Do self-signed certs not work? Yes, you have to tell your browser to permanently accept them the first time you connect, but after that, they work.


For some reason, iOS Safari won't do like all the other browsers, show a warning and then let you access. No, it outright rejects self-signed certs. You have to go through the trouble of installing the root CA into the phone, which is not practical.


Why as a vendor would you use a self-signed certificate that causes the browser to scream at the customer when you could just not use TLS, plain old HTTP.


Some features require Secure Context. Browsers just don't enable those features in a context that isn't secure (HTTP is only considered "secure" on the loopback network to your own machine). If it's a Javascript API it returns an error, if it's an HTML or HTTP feature it doesn't work. "Here's a nickel kid, get yourself a secure context".
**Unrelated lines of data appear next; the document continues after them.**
Computed values

TiNbN<sub>2</sub> (P4/mmm)
functional: RPBE
DOS near E<sub>F</sub> (about ±0.2 eV): 0.467 states/eV per atom
⟨v<sub>F</sub>⟩: 7.877 10⁵ m/s

LiCuH2 (P63/mmc)
functional: MACE-MPA-0 (machine-learned potential)
formation enthalpy: -0.05 eV atom⁻¹

Be3MgO4 (I-42m), -1% biaxial strain in the (100) plane
functional: r²SCAN
theoretical smallest direct gap: 6.755 eV

CsRbSnBr<sub>2</sub>Cl<sub>4</sub> (I-4m2)
functional: LDA
theoretical electronic band gap: 1.79 eV

Ge<sub>2</sub>SnTiO<sub>6</sub> (Amm2)
functional: PBE
mean atomic volume: 13.4 Å3/atom

Hf<sub>3</sub>N<sub>2</sub> (R3m), -1.6% equibiaxial strain in (10-10)
functional: PBE
DOS near E<sub>F</sub> (about ±0.2 eV): 0.583 states/eV per atom
strain energy per atom: 9.813 meV/atom
direction-averaged in-plane stress σ<sub>ip</sub> (positive for tension): -7.115 GPa

GeBiSbSe<sub>4</sub>, ultrathin sheet
functional: LDA
remark: doubtful
workfunction: 5.19 eV

Cu<sub>2</sub>ScAlO<sub>4</sub> (P-6m2)
functional: LDA
theoretical smallest direct gap: 2.201 eV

Both Chrome / Chromium and Firefox have explicitly set policy that new features (as opposed to tidier ways to do things that already exist like DOM improvements) will require Secure Context, and there's already a weak assumption that even some tidying up will go into secure context when the rationale for not doing so is shaky (e.g. some of the web crypto features that needn't technically require Secure Context do anyway).
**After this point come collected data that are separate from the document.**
Calculated properties

compound, symmetry, case, method, remark, result
(2×1)-reconstructed Si(100) carrying one Cl on every dimer atom, -, "etch step (*Ge)2SiCl2 → the surface without it + SiCl2(g) (SiCl2 leaving; once the site has reacted with 1 Cl2; Ge in place of two of the site's Si neighbours), surface unit cell of 1.18 nm²", r2SCAN+rVV10, this method missed its lab check on barriers; a lower path may exist; includes the strain of a crowded layer, reaction barrier 1.14 eV; reverse barrier from the adsorbed products 0.22 eV; overall activation barrier including product desorption (maximum energy increase from any state to a subsequent one) 1.23 eV
α-cristobalite SiO2(101) with 4.9 single silanols per nm², -, "etch step (*O)3GeF + HF(g) → (*O)2GeF2 + *OH (HF breaking the Ge-O back bond; Ge in place of the reacting Si atom), 1.63 nm² cell", HSE06-D3(BJ)//r2SCAN+rVV10, not checked against measurements, energy change on adsorption of the intact reactant (negative if bound) -0.62 eV; product energy minus the sum of the isolated reactant energies -0.13 eV; energy change on forming the product from the separated reactants at the most favourable site identified -0.19 eV
"aqueous conversion of [Ga(C3H6NO2)(H2O)4]²⁺ (octahedral, singlet, ligand bound by 1 amine N and 1 carboxyl O) to [Ga(C3H7NO2)(OH)(H2O)4]²⁺ (octahedral, singlet, ligand bound by 1 carboxyl O, protonated at amine N)", -, "balanced by liquid water; ligand, in any protonation state: L-alaninate", r2SCAN-D4/SMD//B3LYP-D4 with no outer waters, not checked against measurements, ΔG° at 25 °C -4.6 kJ/mol
aqueous-phase reaction of F⁻ with SiH2(OH)-Si(OH)3 (Si cluster model) that breaks the Si-Si bond, -, "3 additional explicit water molecules, 1 M etchant, associative mechanism", LC-ωPBE-D3(BJ)/SMD//B3LYP-D4, this method missed its lab check, "G_rel of the reactant complex (RC) at 25 °C, with the infinitely separated reactants set to zero 12.5 kJ/mol; free energy of intermediate 1 (adduct) at 25 °C with respect to the separated reactants 28.0 kJ/mol; Gibbs free energy ΔG at 25 °C of the second transition state, in which the Si–Si bond breaks, referenced to infinitely separated reactants 99.5 kJ/mol; second-intermediate free energy referenced to the free reactants (bond broken, entering group bonded to the centre, 25 °C) 94.2 kJ/mol; ΔG(TS3, 2 H transfers) vs. separated reactants at 25 °C 89.3 kJ/mol; Gibbs energy ΔG of the post-reactive complex relative to the reactants at infinite separation (25 °C) -87.2 kJ/mol"
"amorphous mixed oxide of indium, gallium and zinc in the atomic proportions 10:1:1", -, "O atom (bonded to 3 In and 1 Zn at 1.99 to 2.28 Å) (the higher in coupling of 2 such), melt-quench model no. 2, without defects", r2SCAN, such values missed their lab check; a learned potential made the glass, ¹⁷O quadrupole coupling constant (C_Q) 2.50 MHz; η_Q 0.44
the reaction Mo((CH3)3CN)2(N(CH3)2)2* + O* → Mo((CH3)3CN)2(CH3NCH2)(N(CH3)2)* + OH* on Mo(111), -, -, harmonic transition-state theory on RPBE//rev-vdW-DF2, -, "200 °C forward rate constant per site at unit coverages, log10(k/s⁻¹) 8.4; 300 °C forward rate constant per site at unit coverages, log10(k/s⁻¹) 9.1; 400 °C forward rate constant per site at unit coverages, log10(k/s⁻¹) 9.6; log10 of the reverse reaction rate per site in s⁻¹ at unit coverages and 300 °C 5.6"
C2H2 adsorbed on the hydrogen-terminated Si0.5Ge0.5(100) surface with a (2×1) dimer reconstruction and a single H on each dimer atom, -, "adsorbed without dissociation, 0.82/nm²", r2SCAN+rVV10, "one random arrangement of the alloy; at best metastable, as a reacted form is lower in r2SCAN+rVV10", change in vacuum level on adsorption -0.02 eV
dissociation of adsorbed C2H5 into C2H4* and H* on Si-terminated t-WSi2(112) (tetragonal), -, -, harmonic transition-state theory on rev-vdW-DF2, this method missed its lab check on barriers, log10(k_f/s⁻¹) at 200 °C -5.4; log10(k_f/s⁻¹) at 300 °C -2.2; log10(k_f/s⁻¹) at 400 °C 0.1; log10 of the reverse reaction rate per site in s⁻¹ at unit coverages and 300 °C 0.0
CHCHO* fragmentation step giving HCO* + CH* on an Rh(211) slab, -, -, r2SCAN+rVV10//rev-vdW-DF2, not checked against measurements; the slab's lower magnetic state isn't used, ΔE_r (each adsorbed species calculated separately) -0.71 eV
aqueous cleavage of the Ge-O bond of GeH(GeH3)2-OH (a cluster model of germanium) by F⁻, -, "3 additional explicit water molecules, 1 M etchant, associative mechanism", LC-ωPBE-D3(BJ)/SMD//B3LYP-D4, "this method missed its lab check; rough, as its top isn't a saddle", ΔG‡ at 25 °C (maximum rise in G from the reactants or any prior minimum) 89.5 kJ/mol; common logarithm of the transition-state theory (TST) rate per bond per second in 1 molar etchant at 25 °C -2.9
reaction Nb(CH3)3Cl2(g) + 6 SiH3Cl(g) → NbSi2(s) + 3 SiH2Cl2(g) + SiCl2(g) + 9/2 H2(g) + 3 CH4(g), -, -, ωB97M(2) with measured sublimation enthalpies and rev-vdW-DF2's formation energy of the solid, the same calculation in ωB97M-V missed its lab check, ΔH_r at 298 K -4.06 eV
wet-etch step in which aqueous HF cleaves the Si-Si bond of the SiH2(OH)-Si(SiH3)2GeH3 cluster representing SiGe, -, "3 additional explicit water molecules, 1 M etchant, associative mechanism", LC-ωPBE-D3(BJ)/SMD//B3LYP-D4, this method missed its lab check, "G_rel of the reactant complex (RC) at 25 °C, with the infinitely separated reactants set to zero 21.6 kJ/mol; Gibbs free energy of the first transition state (Si-F bond formation and 2 H transfers) relative to the separated reactants at 25 °C 53.7 kJ/mol; free energy of intermediate 1 (adduct) at 25 °C with respect to the separated reactants 52.8 kJ/mol; Gibbs free energy ΔG at 25 °C of the second transition state, in which the Si–Si bond breaks, referenced to infinitely separated reactants 78.6 kJ/mol; second-intermediate free energy referenced to the free reactants (bond broken, entering group bonded to the centre, 25 °C) 65.8 kJ/mol; Gibbs energy ΔG of the post-reactive complex relative to the reactants at infinite separation (25 °C) -69.0 kJ/mol"
gas-phase dissociative ionization e⁻ + W(vinyl)F5 → WF5⁺ + C2H3 + 2 e⁻, -, -, PBE0-D3(BJ)//ωB97X-D3(BJ), not checked against measurements, thermodynamic threshold (T = 0 K) 11.39 eV
Mo adatom on Si-terminated A15 Mo3Si(111), -, "ideal bulk truncation, energetically most favorable termination", PBEsol, not checked against measurements; its lowest form is Mo on Si's site plus Si adatom; this ideal face wouldn't be stable in equilibrium, E_f^eff at 300 °C (relative to stoichiometric bulk) 0.54 eV
gallium arsenide, F-43m, pure shear stress on the (110) plane in the [1-10] direction, RPBE, the same calculation in r2SCAN missed its lab check; another distortion may set in much earlier, ideal shear strength τ_max (first peak of true stress vs. strain) 6.02 GPa
organosilicate glass (SiCOH) with two methyl groups to three Si (modelled as Si27C18O45H54), -, "reaction Si-O + H2O → Si-OH + H-O of one molecule with one Si-O bond, at one 1.61 Å bond picked for a low transition state, with the attacked Si bonded to 4 O, and the leaving O to 2 Si at an angle of 133° to the bond, in the product", r2SCAN+rVV10, the glass is a bond-switching model, Si–O distance for the scissile bond (attacked to departing atom) 3.44 angstrom; distance between the attacked Si and the O of the molecule 1.62 angstrom; internuclear distance r from the transferred H to the O of the attacking molecule 1.84 angstrom; r(leaving O···transferred H) 0.97 angstrom
ferroelectric lithium tantalate, R3c, "P interstitial defect (P_i), best-case growth conditions for incorporation, μ_P = -0.16 eV with the elemental standard state as zero", r2SCAN with HSE06 band edges, a lower state may be missing; not checked against measurements, formation energy at the VBM for charge state +4 -9.98 eV; formation energy at the VBM for charge state +3 -7.43 eV; formation energy at the VBM for charge state +1 1.35 eV; formation energy at the VBM for charge state 0 5.91 eV; formation energy at the VBM for charge state -1 9.41 eV; formation energy at the VBM for charge state -2 14.66 eV
unsupported 6-cation-layer (001) slab cleaved from ferroelectric o-ZrO2 (Pca21), -, "polar axis c, each 1 by 2 cell of 53 Å² takes up 2 OH⁻ on the positive face and as many H⁺ on the negative, and has 1 O vacancy plus mid-film doping with 1 Sr for Zr", r2SCAN on r2SCAN+rVV10 geometries, not checked against measurements; sensitive to the arrangement of H; its sign can depend on which middle layer the dopants took, doping-induced change in the vacuum level difference (positive polar surface minus negative polar surface) -1.40 eV
O at the coincidence interface of Cu(111) with N-terminated WC-type TaN(0001), -, "substituting on the most open Cu site, one solute atom per 0.66 nm², matched at 4:3 surface cells, rotated by 30°, TaN strained by -0.6% and -0.6%", r2SCAN, "not checked against measurements; an idealized interface, with no sites tried inside the TaN; the solute relaxes over 1 Å off that site", "solute binding energy relative to an interstitial site in bulk Cu, negative if bound 0.41 eV"
"freestanding Hf0.5Zr0.5O2 membrane with (010) faces and 6 cation layers, derived from the monoclinic P21/c polymorph", -, "clean slab, biaxial strain ε = -1.5%, Hf planes alternating with Zr planes", LDA on r2SCAN+rVV10 geometries, not checked against measurements, "specific surface energy (mean of both faces, relative to the equally strained crystal) 1.62 J m-2; E_rel (ref. bulk m-phase, P21/c, at zero strain) 431.0 meV per cation; bulk energy difference ΔE (equally strained parent crystal minus unstrained monoclinic P21/c) -2.2 meV per cation; magnitude of the vacuum-level offset between the two faces 0.03 eV"
8-formula-unit anatase TiO2 cell containing 2 Al_Ti and 1 oxygen vacancy (V_O), -, "lowest arrangement found, (001) film at +2% biaxial strain, space group P-1", PBEsol, not checked against measurements, "lowest optical phonon frequency at q = 0 (23-atom cell, no non-analytic correction) 66 cm^-1; highest zone-centre optical phonon frequency in the 23-atom cell without LO-TO splitting 952 cm^-1"
monoclinic HfO2, P21/c, "C on O's site next to Sr on Hf's site, charge +4, at a 3-fold site of O, C1 symmetry, local vibrational mode: the highest of 4, mainly a stretch of O-C", r2SCAN, -, kinetic energy distribution (KED) fraction for the C atom in the defect 0.74; mode kinetic energy fraction on O at 1.28 Å from the defect C atom (higher value of 2 such neighbors) 0.17; KE(O)/KE(mode) for O at 1.28 Å from defect C (lower ratio of 2 such atoms) 0.05; fraction of the mode's kinetic energy on one O atom 1.29 Å from the defect C atom 0.04
InGaZnO4, P2/m, "interstitial N, Ga and Zn ordered in rows, charge +2, spin 1/2, about Cs symmetry, nucleus: In with 6 O at 2.11 to 2.23 Å, 4.46 Å from the atom with the most spin, mean of 2 alike", HSE06, the isotropic part lacks core polarization, indium-115 isotropic HFC constant 4.05 MHz; b(¹¹⁵In) (A∥ = a + 2b) 0.50 MHz
amorphous Al2O3 film surface with an areal OH density of 7.2/nm², -, "benzoic acid adsorbed, 1.11 nm² surface unit cell", transition-state theory on HSE06-D3(BJ)//r2SCAN+rVV10, not checked against measurements; includes a surface proton's move; one patch of a glass that a learned potential made; the slab has a lower form, "Arrhenius E_a for molecular desorption at 250 °C 1.58 eV; 150 °C rate constant for desorption as the intact molecule, as log10(k/s⁻¹) 0.2; 250 °C rate constant for desorption as the intact molecule, as log10(k/s⁻¹) 3.8; 350 °C rate constant for desorption as the intact molecule, as log10(k/s⁻¹) 6.2; 450 °C rate constant for desorption as the intact molecule, as log10(k/s⁻¹) 8.0"
amorphous In-Ga oxide (In:Ga = 1:1), -, "O atom (bonded to 2 In and 1 Ga; 3.09 Å from the defect) at an O vacancy holding one H (charge -1; as H on metal; the missing O was bonded to 3 In and 1 Ga; nearest metals In at 2.0 Å, Ga at 2.1 Å, In at 2.2 Å, In at 2.4 Å and Ga at 3.2 Å)", r2SCAN, "not checked against measurements; a learned potential made the glass; it may ionize in a larger cell; metals trap two of the electrons, and in HSE06 such forms are almost never as stable as charge +1; without the cell's charged background, about 0.2 eV higher per unit of positive charge; with the core hole its sign may differ", initial-state contribution to the O 1s binding energy shift from the average over O atoms in the defect-free film 0.53 eV; initial-state chemical shift of the O 1s XPS binding energy from the same atom's defect-free value 0.15 eV
β-Si3N4(0001) with 6.0 NH2 and 6.0 NH per nm², -, "etch step (*N)2(*NH)Si(OH) + HF(g) → (*N)2(*NH)SiF + H2O(g) (HF replacing OH), 1.50 nm² cell", HSE06-D3(BJ)//r2SCAN+rVV10 with a ωB97M-V cluster correction, not checked against measurements, energy change on adsorption of the intact reactant (negative if bound) -0.65 eV; ΔE_rxn with reactants and products at infinite separation -0.23 eV; final-state energy relative to the separated reactants (products still adsorbed) -0.70 eV; desorption energy E_des of the volatile product 0.48 eV
wurtzite gallium nitride, P6_3mc, "pair made of B on the Ga site and a Ga vacancy defect (BGa–VGa), N↑ − N↓ equivalent to 2 μB at q = -1 and 1 μB at q = -2", DD-r2SCAN, such values missed their lab check, emission bandwidth at 0 K for electron capture by a center of charge -1 0.42 eV; emission FWHM at 0 K for hole capture in charge state -2 0.38 eV
rhodium aluminide, Pm-3m, off-center N on the Al site, r2SCAN, -, defect relaxation volume (216-site supercell) 0.9 Å^3; minimum interatomic distance between the defect atom and Al 1.81 angstrom; distance of the N defect atom from the centre of its site 1.44 angstrom; Bader charge of the N defect atom -1.38 e
ZrO2 (Pca2₁) doped with Ge at 6.25% of the cation sublattice, -, "(001)-oriented film at -1% epitaxial strain, biaxial, one Zr30Ge2O64 special quasirandom structure, uniform switching through the t-phase", LDA, not checked against measurements, "activation barrier for ferroelectric switching 23.3 meV per formula unit; energy of the switched state relative to the initial state, with the dopant sites unchanged 9.7 meV per formula unit; ferroelectric polarization P_s along c, half of the total reversal 2P_s 51.0 μC/cm2"
"amorphous mixed oxide of indium, gallium and zinc in the atomic proportions 4:2:3", -, "Ga atom (bonded to 5 O at 1.86 to 2.00 Å), melt-quench model no. 4, without defects", LAK on r2SCAN geometries, such values missed their lab check; a learned potential made the glass, NQCC C_Q for Ga-71 7.5 MHz
the reaction CH3Cl* → CH3* + Cl* on Al/Ir-terminated IrAl(110), -, -, harmonic transition-state theory on r2SCAN+rVV10//rev-vdW-DF2, the same calculation in rev-vdW-DF2 missed its lab check on barriers, log10(k_f/s⁻¹) at 200 °C 5.3; log10(k_f/s⁻¹) at 300 °C 6.8; log10(k_f/s⁻¹) at 400 °C 7.9; log10 of the reverse reaction rate per site in s⁻¹ at unit coverages and 300 °C -3.2; log10 of the reactive sticking coefficient at 300 °C -3.8
"amorphous mixed oxide of indium, gallium and zinc in the atomic proportions 4:1:1", -, "O atom (of a hydroxyl; neighbours In at 2.07 Å (which has 5 O), In at 2.16 Å (6 O); H at 0.999 Å; 1.0 Å from the defect) at interstitial H (charge +1; as a hydroxyl; nearest metals In at 2.7 Å, In at 2.8 Å, In at 2.9 Å, In at 3.0 Å and In at 3.1 Å), smeared by 1 eV, energy axis anchored to the peak position measured for ZnO", r2SCAN with a full core hole, such values missed their lab check; a learned potential made the glass; includes a lasting rearrangement of the glass, "leading-edge position of the O K-edge XAS at σ_abs = 0.25 Mb 533.24 eV; O K-edge XAS intensity-weighted average energy (IWAE, 528–548 eV) 539.33 eV; 1st peak energy in O K-XANES (of 2 peaks) 534.7 eV; position of the 2nd of 2 oxygen K-edge absorption peaks 539.7 eV"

I mean yes, browsers have amply demonstrated they don't care about secure local device communication at all. Mostly from ignorance and disinterest. It's their loss, just means everyone has to install an app or that smart lightbulb only talks to the vendor cloud.


Because the alternative is to embed a TLS private key that would allow you to MITM every other one of those devices. Someone extracted it? Looks like you have to either (a) bury your head in the sand or (b) rollout an expensive recall to change certs on those devices.
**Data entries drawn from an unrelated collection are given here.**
Compound, Symmetry, Case, Theory, Result
(01-15) Ba2CoB6O12 surface, No. 148, "O-terminated, with O and O beneath", r2SCAN+U, height of occupied surface states above the valence-band maximum (VBM) 0.41 eV; surface LUMO depth below the bulk conduction band minimum 0.12 eV; directionally averaged tensile surface stress 0.6 N/m
(10-14) ScInO3 surface, No. 148, "O-terminated, with 2 O beneath", DFT (r2SCAN), height of occupied surface states above the valence-band maximum (VBM) 0.75 eV; surface LUMO depth below the bulk conduction band minimum 0.80 eV; directionally averaged tensile surface stress 1.2 N/m
MnHfO3, R-3, "(10-17) surface, ending in O over Mn, O and HfO", r2SCAN+U, height of occupied surface states above the valence-band maximum (VBM) 0.15 eV; surface LUMO depth below the bulk conduction band minimum 0.46 eV; directionally averaged tensile surface stress 0.6 N/m
(0001) RbCd(CO3)F surface, No. 187, "RbF-terminated, with CdCO3 beneath and, on the other side, CdCO3-terminated, with RbF beneath", DFT (r2SCAN), height of occupied surface states above the valence-band maximum (VBM) 0.32 eV; surface LUMO depth below the bulk conduction band minimum 0.15 eV; average isotropic surface stress (positive = tensile) 1.0 N/m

Y5Ge2O12 (C2/m), element: O, hole: whole
functional: r2SCAN, with a whole hole
cross-section at the first peak of the O K edge with a whole hole: 0.923 Mb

Why use slightly compromised HTTPS versus plaintext HTTP? Same reason they have those super cheap locks on diaries from the 90s: it's a deterrent. Makes it a little harder to do a bad thing.


You have already answered why no one in their right mind would embed a shared certificate across all devices. I don't think you are being realistic with yourself when you believe people use self-signed certificates; they don't.

You are missing what happens instead. There is just simply no web management interface on the device anymore. You need to download the vendors app to configure and use the device. Maybe, if the vendor cares, they use their own CA to secure a local connection to the device. Much more likely, the app and device exclusively talk to their cloud and use that as a middleman to exchange information.


But it also makes it a little harder for the user to do what they want too because they have to click through a (correctly) scary-looking security warning.


Chrome seems to intentionally forget you accepted self-signed certificates after some period of time.


I feel like Chrome has generally become much more amnesic as of the past few months. Lost more signing in to various services, which isn't a bad thing, I'm just not sure what (if anything) changed.


Unfortunately the answer is no.


Backdate your self-signed cert. so far that works around any validity length restrictions.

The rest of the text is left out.